Though Moily's name was cleared by the party's high command belatedly, anti-incumbency, failure to fulfill promises and aggressive campaign by rival parties made the going tough for the former chief minister, dubbed outsider, as he hails from Dakshina Kannada district in the coastal area.
AAP national convener Arvind Kejriwal and BJP's prime ministerial candidate Narendra Modi held road shows and public rallies in the constituency against Moily.
Former chief minister H.D. Kumaraswamy of JD-S is also in the fray against Moily though he is a lawmaker from the Ramanagara assembly segment in the adjacent Bangalore Rural parliamentary constituency.
Another fierce battle is being waged at Shimoga, about 300 km from Bangalore, where former BJP chief minister B.S. Yeddyurappa is fighting against odds in place of his younger son and outgoing lawmaker B.Y. Raghavendra.

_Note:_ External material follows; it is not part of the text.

# Predictions of a model fitted to DFT

The (101) surface of ZrRb4Te4 (P42/nmc) (from the bulk band edges) was studied in ML-HSE06 hybrid DFT, where its E_vac − E_VBM equals 4.51 eV.

Within ML-HSE06 hybrid DFT, the (11-20) surface of ordered NaIn0.5Ga0.5O2 (P-3m1) (from the bulk band edges) is found to have an E_vac − E_VBM of 5.99 eV.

Unfazed by the corruption charges hurled at him by rival parties, including the AAP, Yeddyaurappa, who was lured back into the BJP, is betting on Modi frenzy and his contribution to the development of home district during his three-year tenure (2008-2011) as BJP's first chief minister in southern India.
The entry of Geetha, wife of Kannada cine star Shivrajkumar and daughter of former chief minister S. Bangarappa, as a JD-S candidate has tied down Yeddyurappa to the constituency for aggressive campaigning, as the Congress and AAP have launched a blitzkrieg against the tainted leader for his alleged involvement in the multi-million mining scam in the state.
Similarly, in the rich mining town of Bellary in the state's northern region, former BJP minister B.R. Sriramulu is contesting in place of his sister and outgoing member J.Shanta from the reserved tribal (ST) constituency against Congress nominee and former Odisha high court chief justice N.Y. Hanumanthappa.
Shanta was the lone woman winner from the state in the 2009 general elections, defeating Hanumanthappa, her old uncle.
Other star contestants and key constituencies are Railway Minister Mallikarjun Kharge of Congress seeking a second term from the Gulbarga reserved (SC) constituency, former chief minister N. Dharam Singh of the Congress from Bidar in the northern region for a second term and former BJP's lone woman cabinet minister Shobha Karandlaje from Udupi-Chikmagalur against outgoing Congress lawmaker Jayaprakash Hegde.
For the first time, six former chief ministers, with two each from the Congress, BJP and JD-S are in the fray across the state.
Former prime minister H.D. Deve Gowda of JD-S from Hassan, about 180 km from Bangalore, and former BJP chief minister D.V. Sadananda Gowda from Bangalore North are the other two former chief ministers in fray.
Deve Gowda was the Janata Dal-United chief minister from December 1994 to May 1996 and Sadananda Gowda was BJP's second chief minister from August 2011 to September 2012 after Yeddyurappa resigned.